Oh, "international law". To me, that is an oxymoronic phrase. I think what we mean by "international law" is agreed-upon relationships between sovereign liberal democracies. In other words, I suspect that if we asked the Cuba, China, N. Korea, Rwanda, Vietnam, Cambodea, Mozambique, Sudan, Libya, Iran, Khazakstan, etc to derive a set of laws for international behavior, you would have a different set. Wouldn't you suppose?

And who enforces this 'law'? The EU? Oh my, that should scare the heck out of N Korea, huh?

By whose standards should we abide, our own, with its gaurantees of liberty, rule of law, and constitutional popular government, or some other entity not responsible to the laws or constitution or people of this country?

So if the people, through their elected gov, decide on a course of action in international affairs, I am not especially going to give a damned about other folks. Citizens who disagree can change the government, which will change the course of government.

Other folks can help, get out of the way, submit, or stand on the sidelines and wring their hands.

B
Considering that we wrote most of the international law, you think we should not observe it? Kirk's statement might be "simplistic" but it cuts to the chase. You are saying the same thing, just being coy and elitist.
I have no idea who wrote most of international law. I'd hazard a guess that most of it derives from Roman law, European codes of chivalry, and European maritime law. (Rather Eurocentric. I wonder what it would have been like had say, countries from Tajikistan to Manchuria played the key roles).

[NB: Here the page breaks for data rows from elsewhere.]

KAsF4 (C2) | HSE | calculated band gap 6.22 eV
NaCu4S4 (No. 10) | r²SCAN | density 4.02 g/cm³ | energy above competing phases 51 meV/atom | cohesive energy 3.60 eV/atom | states at Fermi level 0.92 per eV per atom
BaCu6SiP (No. 99) | r²SCAN+rVV10 | net magnetic moment 0.00 μB/atom
YPtSi (No. 187) | r²SCAN | volume 19.9 Å³/atom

First-principles data

* NaCuF₃ (sodium copper trifluoride) in Pnma, (100) surface, film thickness 8.3 Å: hybrid DFT (HSE06) surface energy 0.28 J/m²
* Y12Ni6Sn in Im-3: vdW-DF2 density of states within about 0.4 eV of the Fermi level 0.840 states/eV per atom
* Cd₅STe₄ in Cm, Cd-site In (site 1 of 5), 1 out of 15: DFT (r2SCAN) (remark: doubtful: the moment doesn't fit the electron count, so bands are partly filled on this k-mesh) net spin moment of the cell 0.556 μB, largest spin moment on one atom 0.074 μB
* Cs₂SeCl₆ (cesium hexachloroselenate) in Fm-3m, (110) surface, film thickness 14.5 Å: MS0 electron affinity 3.76 eV
* ZrSn₂SSe₅ in Cm: rVV10 volume 26.5 Å³ per atom
* Cr₂Ni₅Rh in I4/mmm: DFT (PBEsol) volume 11.1 Å³ per atom
* chalcopyrite copper indium sulfide in I-42d, In-site Ta, 1 out of 8: DFT (PBEsol) (remark: doubtful: the moment doesn't fit the electron count, so bands are partly filled on this k-mesh) computed widest gap near the Fermi level 0.217 eV, computed gap between filled and empty levels 0.000 eV [experimental value: undoped CuInS2 (chalcopyrite, I-42d): band gap = 1.53 eV]
* MoO₂Cl₂ (molybdenum(VI) dichloride dioxide) in Pmc2₁, ultrathin sheet, 1-layer: hybrid DFT (HSE06) ionization potential 9.03 eV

DFT results

Compound  Space group  Functional  Density of states within about 0.2 eV of the Fermi level [states/eV per atom]  Energy relative to the Cmmm structure [meV/atom]
IrTi  Cmcm, No. 63  r2SCAN  0.774  6.94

Within r2SCAN, a Zn atom (bonded to 5 O; 3.82 Å from the defect) at an O vacancy (charge 0; the missing O was bonded to 2 In and 1 Ga; nearest metals In at 1.5 Å, Ga at 1.7 Å, In at 2.5 Å, Zn at 3.2 Å and In at 3.5 Å) in low-density amorphous InGaZnO4 (5.53 g/cm³) (remark: such values missed their lab check; a learned potential made the glass) is found to have a ⁶⁷Zn quadrupolar coupling constant C_Q of 22.5 MHz and an asymmetry parameter η of the electric field gradient tensor of 0.35.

Calculated properties

| Crystal | Symmetry | Functional | Result |
|---|---|---|---|
| Ca2 Cu9 Y1 | P63/mmc, No. 194 | r2SCAN | absorption of a small sphere in water (400 to 700 nm) 28 μm²/μm³; absorption of a small sphere in water (700 to 1350 nm) 3.5 μm²/μm³ |
| Ti3Ru4Sn | Pmmm | r2SCAN | electrons per atom (filled shells, Ti 3d) 2.7; band centre from the Fermi level (filled shells, Ti 3d) -2.76 eV; electrons per atom (filled shells, Ru 4d) 7.4; band centre from the Fermi level (filled shells, Ru 4d) -2.93 eV; electrons per atom (filled shells, Sn 5s) 1.2; band centre from the Fermi level (filled shells, Sn 5s) -9.12 eV |
| B2 Be2 F1 K1 O6 Sr1 | P63/m, No. 176 | r2SCAN | distance to the next valence band 0.00 eV |
| Ag1 La3 Si2 | Pnma, No. 62 | r2SCAN | electrons per atom (filled shells, Si 3p) 3.1; band centre from the Fermi level (filled shells, Si 3p) -1.69 eV |
| Co2 Ni1 Pt3 | Cmmm, No. 65 | r2SCAN | log moment slope with log volume 0.42; hydrostatic bulk modulus 227 GPa |
| Hg1 I6 Np1 Sn1 | P312, No. 149 | r²SCAN+rVV10 | electron effective mass 12.00 electron masses |
| Li2 Mg1 Pt2 Si2 | R-3m, No. 166 | r2SCAN | calculated band gap with spin-orbit coupling 0.00 eV |
| Cu2 Hf1 | I4/mmm, No. 139 | r2SCAN | reflectance (450 nm) 46 %; reflectance (550 nm) 54 %; reflectance (633 nm) 53 %; reflectance (650 nm) 53 % |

Simulation summary

We ran PBE0-D3(BJ)/SMD//B3LYP-D4 on Si–O bond rupture by aqueous HF2⁻ attack on borosilicate glass modeled as the SiF3–OB(OH)3⁻ cluster (3 extra explicit H2O, [etchant] = 1 M, associative pathway) (remark: this method missed its lab check; continuum solvation is poor at so high a charge) and found that its Gibbs free energy change for forming the third intermediate (adduct) from the isolated reactants at 25 °C is 0.5 kJ mol⁻¹, its Gibbs free energy change at 25 °C on going from the separated reactants to transition state 4 (breaking of the Si-O bond) is 21.1 kJ mol⁻¹ and its ΔGPC relative to isolated reactants (T = 25 °C) is -20.1 kJ mol⁻¹.

When the aqueous cleavage of the Si-N bond of SiF2-NH in the ring SiF2NH(SiH2NH)2 (a cluster model of silicon nitride) by F⁻ (3 extra explicit H2O, [etchant] = 1 M, associative pathway) is calculated with r2SCAN-D4/SMD//B3LYP-D4 (remark: this method missed its lab check), the Gibbs free energy change for forming the third intermediate (adduct) from the isolated reactants at 25 °C is -2.4 kJ mol⁻¹, the Gibbs free energy change at 25 °C on going from the separated reactants to transition state 4 (breaking of the Si-N bond) is 0.6 kJ mol⁻¹ and the ΔGPC relative to isolated reactants (T = 25 °C) is -48.3 kJ mol⁻¹.

When the aqueous cleavage of the Si-N bond of Si(NH2)3-NHSiH3 (a cluster model of silicon nitride) by water (helped by ethylenediamine) (3 further explicit waters, etchant at 1 mol/L, associative path) is calculated with r2SCAN-D4/SMD//B3LYP-D4 (remark: this method missed its lab check), the Gibbs free energy change for forming the third intermediate (adduct) from the isolated reactants at 25 °C is -10.2 kJ mol⁻¹, the free energy of the H-transfer transition state TS4 relative to the isolated reactants at 25 °C is 44.4 kJ mol⁻¹, the ΔG of adduct intermediate IM4 with respect to the separate reactants at 25 °C is 41.0 kJ mol⁻¹, the relative free energy ΔG of the adduct IM5 at 25 °C (separated reactants taken as zero) is 18.7 kJ mol⁻¹, the free-energy change at 25 °C on going from the separated reactants to the sixth transition state (cleavage of the Si-N bond) is 29.3 kJ mol⁻¹ and the ΔGPC relative to isolated reactants (T = 25 °C) is -20.4 kJ mol⁻¹.

We ran ωB97M-V/C-PCM//B3LYP-D4 on the aqueous cleavage of the Si-N bond of Si(CH3)(NH2)2-NHSiH3 (a cluster model of SiCN) by HF (3 further explicit waters, etchant at 1 mol/L, associative path) (remark: this method missed its lab check) and found that its Gibbs free energy change for forming the third intermediate (adduct) from the isolated reactants at 25 °C is -37.9 kJ mol⁻¹, its free energy of the fourth transition state (forming the Si–F bond) with respect to the isolated reactants at 25 °C is -2.6 kJ mol⁻¹, its ΔG of adduct intermediate IM4 with respect to the separate reactants at 25 °C is -37.2 kJ mol⁻¹, its relative free energy ΔG of the adduct IM5 at 25 °C (separated reactants taken as zero) is 13.7 kJ mol⁻¹, its Gibbs energy of the sixth transition state relative to the separated reactants (H transfer, 25 °C) is 11.9 kJ/mol and its Gibbs free energy of intermediate 6 (adduct) relative to the separated reactants at 25 °C is -0.8 kJ mol⁻¹.

We ran ωB97M-V/SMD//B3LYP-D4 on H3PO4-assisted hydrolysis of the Si–N bond in the silicon nitride cluster model Si(NH2)F2-NH2 in aqueous solution (3 extra explicit H2O, [etchant] = 1 M, associative pathway) (remark: this method missed its lab check) and found that its Gibbs free energy change for forming the third intermediate (adduct) from the isolated reactants at 25 °C is -79.2 kJ mol⁻¹, its ΔG of adduct intermediate IM4 with respect to the separate reactants at 25 °C is -92.0 kJ mol⁻¹, its relative free energy ΔG of the Si–O bond-breaking transition state TS5 at 25 °C (separated reactants taken as zero) is -35.8 kJ mol⁻¹, its relative free energy ΔG of the adduct IM5 at 25 °C (separated reactants taken as zero) is -52.1 kJ mol⁻¹, its Gibbs energy of the sixth transition state relative to the separated reactants (Si-O forms and H transfer, 25 °C) is -34.1 kJ/mol and its Gibbs free energy of intermediate 6 (adduct) relative to the separated reactants at 25 °C is -83.3 kJ mol⁻¹.

We ran ωB97M-V/SMD//B3LYP-D4 on the aqueous cleavage of the Si-N bond of SiH2(NH2)-NHSiH3 (a cluster model of hydrogen-rich nitride or polysilazane) by F⁻ (3 further explicit waters, etchant at 1 mol/L, associative path) (remark: this method missed its lab check) and found that its Gibbs free energy change for forming the third intermediate (adduct) from the isolated reactants at 25 °C is 29.6 kJ mol⁻¹, its free energy of the H-transfer transition state TS4 relative to the isolated reactants at 25 °C is 50.6 kJ mol⁻¹, its ΔG of adduct intermediate IM4 with respect to the separate reactants at 25 °C is 42.8 kJ mol⁻¹, its relative free energy ΔG of the Si–N bond-breaking transition state TS5 at 25 °C (separated reactants taken as zero) is 44.1 kJ mol⁻¹ and its ΔGPC relative to isolated reactants (T = 25 °C) is -3.3 kJ mol⁻¹.

We ran r2SCAN-D4/SMD//B3LYP-D4 on the aqueous cleavage of the B-N bond of B(OH)2-NHBH2 (a cluster model of boron nitride) by H3PO4 (3 extra explicit H2O, [etchant] = 1 M, associative pathway) (remark: this method missed its lab check) and found that its Gibbs free energy change for forming the third intermediate (adduct) from the isolated reactants at 25 °C is 50.0 kJ mol⁻¹, its G(TS4) − G(separated reactants) for B–N cleavage with H transfer at 25 °C is 64.1 kJ mol⁻¹ and its ΔGPC relative to isolated reactants (T = 25 °C) is 0.5 kJ mol⁻¹.

We ran ωB97M-V/SMD//B3LYP-D4 on Si–N bond rupture upon H3PO4 attack on the silicon nitride model compound Si(NH2)3-N(SiH3)2 in aqueous media (3 extra explicit H2O, [etchant] = 1 M, associative pathway) (remark: this method missed its lab check) and found that its Gibbs free energy change for forming the third intermediate (adduct) from the isolated reactants at 25 °C is -22.6 kJ mol⁻¹, its Gibbs energy of the fourth transition state relative to the separated reactants (Si-O forms and H transfer, 25 °C) is -6.1 kJ/mol, its ΔG of adduct intermediate IM4 with respect to the separate reactants at 25 °C is -99.9 kJ mol⁻¹, its TS5 Gibbs energy minus the sum of the isolated reactant Gibbs energies (2 H transfers, T = 25 °C) is -26.8 kJ mol⁻¹, its relative free energy ΔG of the adduct IM5 at 25 °C (separated reactants taken as zero) is -45.4 kJ mol⁻¹ and its free-energy change at 25 °C on going from the separated reactants to the sixth transition state (cleavage of the Si-N bond) is -35.6 kJ mol⁻¹.

When the Si-N hydrolysis reaction, assisted by H2PO4⁻, in aqueous etching of silicon nitride (modeled as a Si(NH2)3-NHSiH3 cluster) (3 extra explicit H2O, [etchant] = 1 M, associative pathway) is calculated with ωB97M-V/SMD//B3LYP-D4 (remark: this method missed its lab check), the Gibbs free energy change for forming the third intermediate (adduct) from the isolated reactants at 25 °C is -14.8 kJ mol⁻¹, the Gibbs free energy change at 25 °C on going from the separated reactants to transition state 4 (breaking of the Si-N bond) is -1.2 kJ mol⁻¹ and the ΔGPC relative to isolated reactants (T = 25 °C) is -15.7 kJ mol⁻¹.

When Si-O acid hydrolysis of Si(NHSiH3)2(OH)-OSiH3 (SiON cluster model) by H3O⁺(aq) (3 extra explicit H2O, [etchant] = 1 M, associative pathway) is calculated with PBE0-D3(BJ)/SMD//B3LYP-D4 (remark: this method missed its lab check), the Gibbs free energy change for forming the third intermediate (adduct) from the isolated reactants at 25 °C is 36.7 kJ mol⁻¹, the G_rel of the 4th TS (2 hydrogen transfers, 25 °C, zero at separated reactants) is 56.8 kJ mol⁻¹, the ΔG of adduct intermediate IM4 with respect to the separate reactants at 25 °C is 52.1 kJ mol⁻¹, the relative free energy ΔG of the Si–O bond-breaking transition state TS5 at 25 °C (separated reactants taken as zero) is 65.8 kJ mol⁻¹ and the ΔGPC relative to isolated reactants (T = 25 °C) is 15.5 kJ mol⁻¹.

We ran ωB97M-V/C-PCM//B3LYP-D4 on aqueous-phase In–As bond scission in the InAs cluster model In(OH)2(H2O)-AsH2 by CH3COOH (microsolvated by 3 extra waters, 1 mol/L etchant, metal binds the entering ligand first) (remark: this method missed its lab check; includes the metal's uptake of water; the metal may hold too few waters) and found that its ΔG(separated reactants → Int3, 25 °C) with the bond unbroken and a new metal-bound group other than H₂O is 9.5 kJ mol⁻¹ and its ΔGPC relative to isolated reactants (T = 25 °C) is -9.5 kJ mol⁻¹.

We ran LC-ωPBE-D3(BJ)/SMD//B3LYP-D4 on the aqueous cleavage of the Si-N bond of Si(NH2)2(OH)-NHSiH3 (a cluster model of silicon nitride) by HCl (3 further explicit waters, etchant at 1 mol/L, its parts already together, associative path) (remark: this method missed its lab check) and found that its Gibbs free energy change for forming the third intermediate (adduct) from the isolated reactants at 25 °C is 0.3 kJ mol⁻¹, its Gibbs energy of the fourth transition state relative to the separated reactants (Si-N breaks and Si-Cl breaks, 25 °C) is 14.6 kJ/mol and its ΔGPC relative to isolated reactants (T = 25 °C) is -43.8 kJ mol⁻¹.

When the aqueous cleavage of the Ge-O bond of Ge(OH)F2-OGe(OH)3 (a cluster model of GeO2) by HCl (3 further explicit waters, etchant at 1 mol/L, its parts already together, associative path) is calculated with ωB97M-V/SMD//B3LYP-D4 (remark: this method missed its lab check), the Gibbs free energy change for forming the third intermediate (adduct) from the isolated reactants at 25 °C is -6.2 kJ mol⁻¹, the Gibbs free energy change at 25 °C on going from the separated reactants to transition state 4 (breaking of the Ge-O bond) is 7.4 kJ mol⁻¹ and the ΔGPC relative to isolated reactants (T = 25 °C) is -4.8 kJ mol⁻¹.

When the breaking of the Si-N bond of the SiN_x model cluster Si(NH2)2(OH)-N(SiH3)2 by the HF/H3O⁺ pair in water (3 additional explicit water molecules, 1 M preassociated etchant, associative pathway) is calculated with r2SCAN-D4/SMD//B3LYP-D4 (remark: this method missed its lab check), the Gibbs free energy change for forming the third intermediate (adduct) from the isolated reactants at 25 °C is -97.7 kJ mol⁻¹, the ΔG of adduct intermediate IM4 with respect to the separate reactants at 25 °C is -92.1 kJ mol⁻¹, the TS5 Gibbs energy minus the sum of the isolated reactant Gibbs energies (2 H transfers, T = 25 °C) is -65.7 kJ mol⁻¹, the relative free energy ΔG of the adduct IM5 at 25 °C (separated reactants taken as zero) is -99.5 kJ mol⁻¹, the free-energy change at 25 °C on going from the separated reactants to the sixth transition state (cleavage of the Si-N bond) is -85.1 kJ mol⁻¹ and the ΔGPC relative to isolated reactants (T = 25 °C) is -139.7 kJ mol⁻¹.

When aqueous Si-N acid hydrolysis of Si(NH2)2F-NHSiH3 (SiN cluster model) with H3O⁺ (2 extra explicit H2O, [etchant] = 1 M, associative pathway) is calculated with PBE0-D3(BJ)/SMD//B3LYP-D4 (remark: this method missed its lab check), the Gibbs free energy change for forming the third intermediate (adduct) from the isolated reactants at 25 °C is -56.2 kJ mol⁻¹, the G_rel of the 4th TS (2 hydrogen transfers, 25 °C, zero at separated reactants) is -40.9 kJ mol⁻¹, the ΔG of adduct intermediate IM4 with respect to the separate reactants at 25 °C is -101.6 kJ mol⁻¹, the relative free energy ΔG of the Si–N bond-breaking transition state TS5 at 25 °C (separated reactants taken as zero) is -82.4 kJ mol⁻¹ and the ΔGPC relative to isolated reactants (T = 25 °C) is -118.2 kJ mol⁻¹.

When Si-N bond breaking in silicon nitride (modeled by the cluster Si(NH2)3-N(SiH3)2) by an aqueous F⁻/NH4⁺ etchant (3 additional explicit water molecules, 1 M preassociated etchant, associative pathway) is calculated with r2SCAN-D4/SMD//B3LYP-D4 (remark: this method missed its lab check), the Gibbs free energy change for forming the third intermediate (adduct) from the isolated reactants at 25 °C is -26.2 kJ mol⁻¹, the Gibbs free energy change at 25 °C on going from the separated reactants to transition state 4 (breaking of the Si-N bond) is 35.5 kJ mol⁻¹ and the ΔGPC relative to isolated reactants (T = 25 °C) is -50.9 kJ mol⁻¹.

Since the USA wasn't an interesting player internationally until after WWI, I doubt our influence on international law extends much before our earliest international achievement: invention of that pinnacle of ineffectual law, the "League of Nations".

I may be wrong.

And you obey your puppetmasters.
I'm in a quandary here. I know you cannot possibly so stupid as to maintain you don't know who wrote "most of international law", but you write like you've really given it some thought, in reality just being completely obtuse. So what are you really trying to say?